Converting UTF (including emoji) to HTML

#javascript #unicode #emoji #utf8

Sometimes my coworker likes to mention things just to get my mind stuck on them. Take the text from this request:

Because of some limitations both in UTF-8 and mysql (less a concern for us now but still..) it would probably be good to have some kind of simple-emoji type of tag. Similar to how we have simple-icon, a simple-iconcould be used to provide minor tweaks / accounting for emojis in a consistent way.

So last night I worked on translating UTF (including emoji) into their HTML entities.

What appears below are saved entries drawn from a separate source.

Relaxed structures: YMn3Al4O12

In YMn3Al4O12, one Mn atom in 6 was replaced by Zn, Cd or Pb. All runs used one cell of 40 atoms, in which the atoms and the lattice relaxed.

Zn substituting for Mn in YMn3Al4O12 (Im-3), 1 in 6, spin-polarized, not the ground state, relaxed in r2SCAN (VASP):
{"group": "Pmmm", "cell": {"a": 7.16, "b": 7.173, "c": 7.173}, "sites": [["Al", "8A", 0.2494, 0.2508, 0.2503], ["Mn", "1b", 0.5, 0, 0], ["Mn", "1c", 0, 0, 0.5], ["Mn", "1d", 0.5, 0, 0.5], ["Mn", "1f", 0.5, 0.5, 0], ["Mn", "1g", 0, 0.5, 0.5], ["O", "4u", 0, 0.1806, 0.3027], ["O", "4v", 0.5, 0.3195, 0.1979], ["O", "4w", 0.3039, 0, 0.1819], ["O", "4x", 0.1982, 0.5, 0.3197], ["O", "4y", 0.1824, 0.2972, 0], ["O", "4z", 0.3193, 0.1976, 0.5], ["Y", "1a", 0, 0, 0], ["Y", "1h", 0.5, 0.5, 0.5], ["Zn", "1e", 0, 0.5, 0]]}

Zn substituting for Mn in YMn3Al4O12 (Im-3), 1 in 6, spin-polarized, not the ground state, relaxed in PBEsol (VASP):
{"group": "Pmmm", "cell": {"a": 7.132, "b": 7.17, "c": 7.189}, "sites": [["Al", "8A", 0.2481, 0.25, 0.2513], ["Mn", "1b", 0.5, 0, 0], ["Mn", "1d", 0.5, 0, 0.5], ["Mn", "1e", 0, 0.5, 0], ["Mn", "1f", 0.5, 0.5, 0], ["Mn", "1g", 0, 0.5, 0.5], ["O", "4u", 0, 0.1837, 0.292], ["O", "4v", 0.5, 0.321, 0.1966], ["O", "4w", 0.3044, 0, 0.1788], ["O", "4x", 0.1987, 0.5, 0.3228], ["O", "4y", 0.1835, 0.3088, 0], ["O", "4z", 0.321, 0.1971, 0.5], ["Y", "1a", 0, 0, 0], ["Y", "1h", 0.5, 0.5, 0.5], ["Zn", "1c", 0, 0, 0.5]]}

Cd substituting for Mn in YMn3Al4O12 (Im-3), 1 in 6, spin-polarized, not the ground state, relaxed in r2SCAN (VASP):
{"group": "Pmmm", "cell": {"a": 7.133, "b": 7.213, "c": 7.27}, "sites": [["Al", "8A", 0.2508, 0.2521, 0.2484], ["Cd", "1c", 0, 0, 0.5], ["Mn", "1b", 0.5, 0, 0], ["Mn", "1d", 0.5, 0, 0.5], ["Mn", "1e", 0, 0.5, 0], ["Mn", "1f", 0.5, 0.5, 0], ["Mn", "1g", 0, 0.5, 0.5], ["O", "4u", 0, 0.1924, 0.2772], ["O", "4v", 0.5, 0.3206, 0.1979], ["O", "4w", 0.3025, 0, 0.1797], ["O", "4x", 0.2005, 0.5, 0.323], ["O", "4y", 0.1893, 0.3117, 0], ["O", "4z", 0.3172, 0.1972, 0.5], ["Y", "1a", 0, 0, 0], ["Y", "1h", 0.5, 0.5, 0.5]]}

Cd substituting for Mn in YMn3Al4O12 (Im-3), 1 in 6, spin-polarized, not the ground state, relaxed in PBEsol (VASP):
{"group": "Pmmm", "cell": {"a": 7.106, "b": 7.21, "c": 7.286}, "sites": [["Al", "8A", 0.2499, 0.2524, 0.2488], ["Cd", "1c", 0, 0, 0.5], ["Mn", "1b", 0.5, 0, 0], ["Mn", "1d", 0.5, 0, 0.5], ["Mn", "1e", 0, 0.5, 0], ["Mn", "1f", 0.5, 0.5, 0], ["Mn", "1g", 0, 0.5, 0.5], ["O", "4u", 0, 0.1914, 0.2735], ["O", "4v", 0.5, 0.3227, 0.1975], ["O", "4w", 0.3039, 0, 0.1777], ["O", "4x", 0.2006, 0.5, 0.3256], ["O", "4y", 0.19, 0.3154, 0], ["O", "4z", 0.3185, 0.1963, 0.5], ["Y", "1a", 0, 0, 0], ["Y", "1h", 0.5, 0.5, 0.5]]}

Pb substituting for Mn in YMn3Al4O12 (Im-3), 1 in 6, spin-polarized, not the ground state, relaxed in r2SCAN (VASP):
{"group": "Pmmm", "cell": {"a": 7.121, "b": 7.255, "c": 7.349}, "sites": [["Al", "8A", 0.2521, 0.2552, 0.2442], ["Mn", "1b", 0.5, 0, 0], ["Mn", "1d", 0.5, 0, 0.5], ["Mn", "1e", 0, 0.5, 0], ["Mn", "1f", 0.5, 0.5, 0], ["Mn", "1g", 0, 0.5, 0.5], ["O", "4u", 0, 0.1985, 0.2704], ["O", "4v", 0.5, 0.321, 0.1988], ["O", "4w", 0.3018, 0, 0.1793], ["O", "4x", 0.2021, 0.5, 0.3246], ["O", "4y", 0.1912, 0.3122, 0], ["O", "4z", 0.3152, 0.1958, 0.5], ["Pb", "1c", 0, 0, 0.5], ["Y", "1a", 0, 0, 0], ["Y", "1h", 0.5, 0.5, 0.5]]}

Pb substituting for Mn in YMn3Al4O12 (Im-3), 1 in 6, spin-polarized, not the ground state, relaxed in PBEsol (VASP):
{"group": "Pmmm", "cell": {"a": 7.116, "b": 7.233, "c": 7.353}, "sites": [["Al", "8A", 0.2521, 0.255, 0.2439], ["Mn", "1b", 0.5, 0, 0], ["Mn", "1d", 0.5, 0, 0.5], ["Mn", "1e", 0, 0.5, 0], ["Mn", "1f", 0.5, 0.5, 0], ["Mn", "1g", 0, 0.5, 0.5], ["O", "4u", 0, 0.197, 0.2691], ["O", "4v", 0.5, 0.3228, 0.1988], ["O", "4w", 0.3022, 0, 0.1774], ["O", "4x", 0.202, 0.5, 0.327], ["O", "4y", 0.1904, 0.313, 0], ["O", "4z", 0.3152, 0.1934, 0.5], ["Pb", "1c", 0, 0, 0.5], ["Y", "1a", 0, 0, 0], ["Y", "1h", 0.5, 0.5, 0.5]]}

Basic Unicode to HTML Entity Conversion

I started with started with an adapted version of this conversion logic to convert any character that is not part of the 127 ASCII characters:

utf2Html(str){
  let result = '', 

    //converts unicode decimal value into an HTML entity
    decimal2Html = (num) => `&#${num};`,

    //converts a character into an HTML entity 
    char2Html = (char) => {
      //ASCII character or html entity from character code
      return char.charCodeAt() > 127 ? decimal2Html(char.charCodeAt()) : char;
    };

  //check each character
  [...str].forEach(char=>{
    result += char2Html(char);
  });

  return result;
}

If we want to check this function (quite literally by dropping a UTF-8 checkmark ✓ into the function), its character code 10003 is the same as it's unicode value so it can be used to generate correct HTML entity ✓

The Problem with Emoji Conversion

While the function above works on UTF-8 special characters, it won't work all of the emoji we have available today. I found a really good explanation for in a post called Unicode in Javascript.

Take the 🤯 emoji, for example.

The character code for this emoji is 55357, so the entity returned by the function above would be &#55357;, which does not work.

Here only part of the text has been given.